> Source text:
[Start of Attachment]

Under narendra Modi's bjp rule, India's education system is sliding into a religious rut, prioritizing rituals over real skills and leaving our youth unprepared for a world dominated by AI and engineering. This isn't progress; it's a tragedy that's mortgaging India's tomorrow for votes today.
China pumps out nearly 5 million STEM graduates yearly, fueling a $2.2 trillion tech economy with secular, hands-on education that tops global rankings like PISA. India? We're stuck at 1.5 million, with just 36% STEM literacy thanks to rote memorization and underfunded schools. Modi's NEP 2020 promised reforms but delivers vague dreams, ignoring the brain drain where 68% of IIT grads flee abroad. BJP's low 0.7% GDP R&D spend? A joke compared to China's 2.4%.

[End of Attachment]

> Problems to work on:
a – Do these statements agree with the text on India's education system? Reply yes or no to each and quote the words that decide it.
(i) Rituals are being put ahead of real skills.
(ii) NEP 2020 delivers precise plans.
(iii) China's STEM graduates number nearly 5 million a year.
b – Using the text on India's education system, give a short answer to each question, marked the same way.
(i) What is said to dominate the world that youth are unprepared for?
(ii) How large is China's tech economy?
(iii) What percentage of IIT grads flee abroad?

> Data extract:
[Start of Attachment]

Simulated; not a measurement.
{"formula": "CuZnF6", "space_group": "R-3", "property": "lattice thermal conductivity", "of": {"temperature_K": 600}, "method": {"name": "the phonons' Boltzmann equation with three-phonon, four-phonon and isotope scattering but none by electrons or spins, and wave-like tunnelling between branches, on forces from r²SCAN", "program": "The DFT code, phono3py 4.13 and FourPhonon 1.3, with our own scripts for the force constants", "known_error": "In our tests near 300 K, some in PBEsol, crystals that were too anharmonic for this method or had imaginary modes came out at 0.3 to 4 times the measured value."}, "notes": ["The crystal is taken as perfectly ordered, and any mixing of its elements on one kind of site, as in a solid solution, would usually lower the conductivity, and greatly if their masses differ widely.", "The supercells' electrons are smeared by 0.2 eV, which weakens any anomaly that comes from the Fermi surface.", "Wavevectors q are in the reciprocal axes of the conventional cell.", "The remaining notes are on the crystal's structure and ground state.", "Without a U, r²SCAN can turn an insulating oxide or halide with moments into a metal.", "r²SCAN can give a metal moments that are too large, or that the real one lacks, and can choose the wrong order."], "caution": "Some of these results are doubtful; see the notes after them.", "structure": {"cell": {"a": 4.955, "c": 13.111}, "sites": [["Cu", "3a", 0, 0, 0], ["Zn", "3b", 0, 0, 0.5], ["F", "18f", 0.0121, 0.3862, 0.7477]], "relaxed_in": "r²SCAN", "starting_structure": "a calculated one from the Alexandria database"}, "values": {"conductivity_W_per_m_K": null}, "ground_state": {"method": "r²SCAN", "program": "dft", "energy_above_hull_meV_per_atom": 33, "magnetic_order": "ferromagnetic"}, "notes_on_the_results": {"notes": ["The conductivity isn't settled, since in displacements as large as thermal motion's at 600 K the cubic forces are 30.2% of the harmonic ones, and we trust force constants of the lattice at rest only up to 30%. Its phonons' widths are on average 7.8% of their frequencies. The fitted force constants give no imaginary phonon.", "The solution itself came to 2.95 W/(m K), as a mean over directions. That and the figures below may be far off, and count as no values. In our tests, crystals that were too anharmonic mostly came out at 0.4 to 0.9 times their measured conductivities, but CuI at 4 times. The force constants were fitted to the forces in 170 randomly displaced supercells, without the long-range forces of Born charges, which need a gap.", "By direction, the solution came to 2.60 W/(m K) in the plane of a and b, and 3.64 along c.", "The forces are those of the ferromagnetic state that was calculated, at 0 K. Heat that the spins carry is left out, and so is their scattering of phonons. That scattering would lower the lattice's part, above all where the spins are disordered. In r²SCAN the crystal has no gap, or one of under 0.1 eV. Heat that electrons carry, which is most of a good metal's, is left out, and so is their scattering of phonons. In our test, InAs, InSb and black phosphorus, whose calculated gaps are under 0.1 eV, came within 13% of their measured conductivities. Cu, TiC and θ-TaN came within 15% of the lattice's part in published calculations that have that scattering, but W was 4 times as high. Al was about 2 to 3.5 times as high as published even without it. TiN, HfN, TaC and NbC, which were checked for their high values, were 4 to 9 times as high as published lattice parts.", "The heat capacity is 3.41 MJ/(m³ K). In displacements as large as classical thermal motion's, the cubic forces are 30% of the harmonic ones. The strongest bonds set that figure, which says little of a loosely held atom. Over all the modes, most of which carry little heat, the phonons' widths are on average 7.8% of their frequencies. Four-phonon collisions make 15% of the scattering of those that carry the heat.", "Half of the heat is carried by phonons below 66 cm⁻¹, and nine tenths below 220, in a spectrum that reaches 559. Half is carried by free paths of over 7.7 nm, in modes that hold 1.6% of the heat capacity. Half is carried by phonons that are faster than 3.0 km/s, and half by those that live longer than 2.5 ps. These medians follow whichever modes still carry the heat, so more scattering can raise them.", "By frequency, in steps of 50 cm⁻¹ from zero, the shares of the heat are 35, 44, 7, 3, 2, 2, 1 and 2%, with 3% above 400. By branch, counted from the lowest at each wavevector, the first 6 carry 37, 30, 16, 1, 1 and 2%, and the other 18 together 12%.", "These are the 8 modes with the largest shares of the heat on this mesh of 1,089 wavevectors, each with its number of equivalent wavevectors, its frequency, speed and lifetime, and their joint share: branch 1 at q = (1/11, 0, 0), ×6, 20 cm⁻¹, 4.0 km/s, 19 ps, 5.1%; branch 2 at q = (1/11, 0, 0), ×6, 21 cm⁻¹, 4.3 km/s, 14 ps, 4.2%; branch 3 at q = (1/11, 0, 0), ×6, 31 cm⁻¹, 5.1 km/s, 5.6 ps, 2.5%; branch 2 at q = (0, 1/11, 1/3), ×6, 30 cm⁻¹, 3.5 km/s, 11 ps, 2.3%; branch 3 at q = (0, 0, 1/3), ×2, 42 cm⁻¹, 4.8 km/s, 9.3 ps, 1.7%; branch 3 at q = (1/11, 0, 1/3), ×6, 52 cm⁻¹, 4.6 km/s, 3.7 ps, 1.4%; branch 1 at q = (1/11, 0, 1/3), ×6, 24 cm⁻¹, 2.2 km/s, 16 ps, 1.4%; branch 1 at q = (0, 1/11, 1/3), ×6, 26 cm⁻¹, 2.7 km/s, 11 ps, 1.4%. The modes nearest Γ also stand for the longer waves that the mesh misses, so their shares, and those of the lowest frequencies, depend on the mesh.", "It would be 14% higher without four-phonon scattering, the same with one isotope of each element, and 1% lower by relaxation times, which treat every collision as resisting the flow. Tunnelling between modes gives 20% of it, or 0.59 W/(m K), which is left out of the shares of the heat above. Our own correction for the longest sound waves, which phono3py's mesh samples poorly, gives 8% of the conductivity. In grains of 100 nm, whose walls scatter every phonon, it is 2.63 W/(m K), or 89% as much. That includes 0.60 W/(m K) of tunnelling, which was calculated again with the walls' scattering added to the modes' widths. Of the heat in those grains, tunnelling aside, half is carried below 71 cm⁻¹ and nine tenths below 257, and the lowest three branches carry 82%. With tunnelling, the conductivity within such a grain is 2.34 W/(m K) along a, 2.34 along b and 3.22 along c. Tunnelling isn't calculated again for the mean values without four-phonon scattering and with one isotope of each element, but is held at 0.59 W/(m K).", "By the fitted force constants, the lowest optical mode at Γ is 124 cm⁻¹, with 100% of its kinetic energy on F; and the lowest mode of the waves that double the cell, at q = (0, 1/2, 1), is 78 cm⁻¹, moving the atoms mostly perpendicular to c, with 42% of its kinetic energy on F, 30% on Zn and 28% on Cu. A mode can be low because its atoms are heavy, so these shares needn't show which atom is held most loosely.", "At 600 K its phonons are strongly damped. Heat then also shifts their frequencies, which is left out, and can change the value by a third or more.", "A separate calculation of its harmonic spectrum, by frozen waves, found no imaginary mode at its own wavevectors.", "The remaining notes are on the crystal's structure and ground state.", "The Cu ions lie on a symmetry axis and, by a rough count from the net moment, may have their d level partly filled, and no run started from a Jahn–Teller distortion that alternates from ion to ion. So r²SCAN could have missed a gap that needs such a distortion, or an order of the orbitals or charges."]}, "run_times": {"this_property": ["Drawing of randomly displaced supercells: 2 s on 4 vCPUs (AMD EPYC).", "r²SCAN single point, 174 runs (spin-polarised): from 13 s (24 atoms, 60 k-points) to 1.8 min (40 atoms, 98 k-points) on 16 vCPUs, summing to 86 min.", "phono3py and FourPhonon, phonon Boltzmann transport with three-phonon scattering and randomly sampled four-phonon processes, after a fit of force constants to given forces (8 atoms, 1,089 three-phonon q-points): 3.8 min on 16 vCPUs (AMD EPYC).", "Together these used 24 vCPU-hours."]}}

[End of Attachment]

> Responses per task:
a –
(i) Yes: "prioritizing rituals over real skills"
(ii) No: "delivers vague dreams"
(iii) Yes: "China pumps out nearly 5 million STEM graduates yearly"

b –
(i) AI and engineering
(ii) $2.2 trillion
(iii) 68%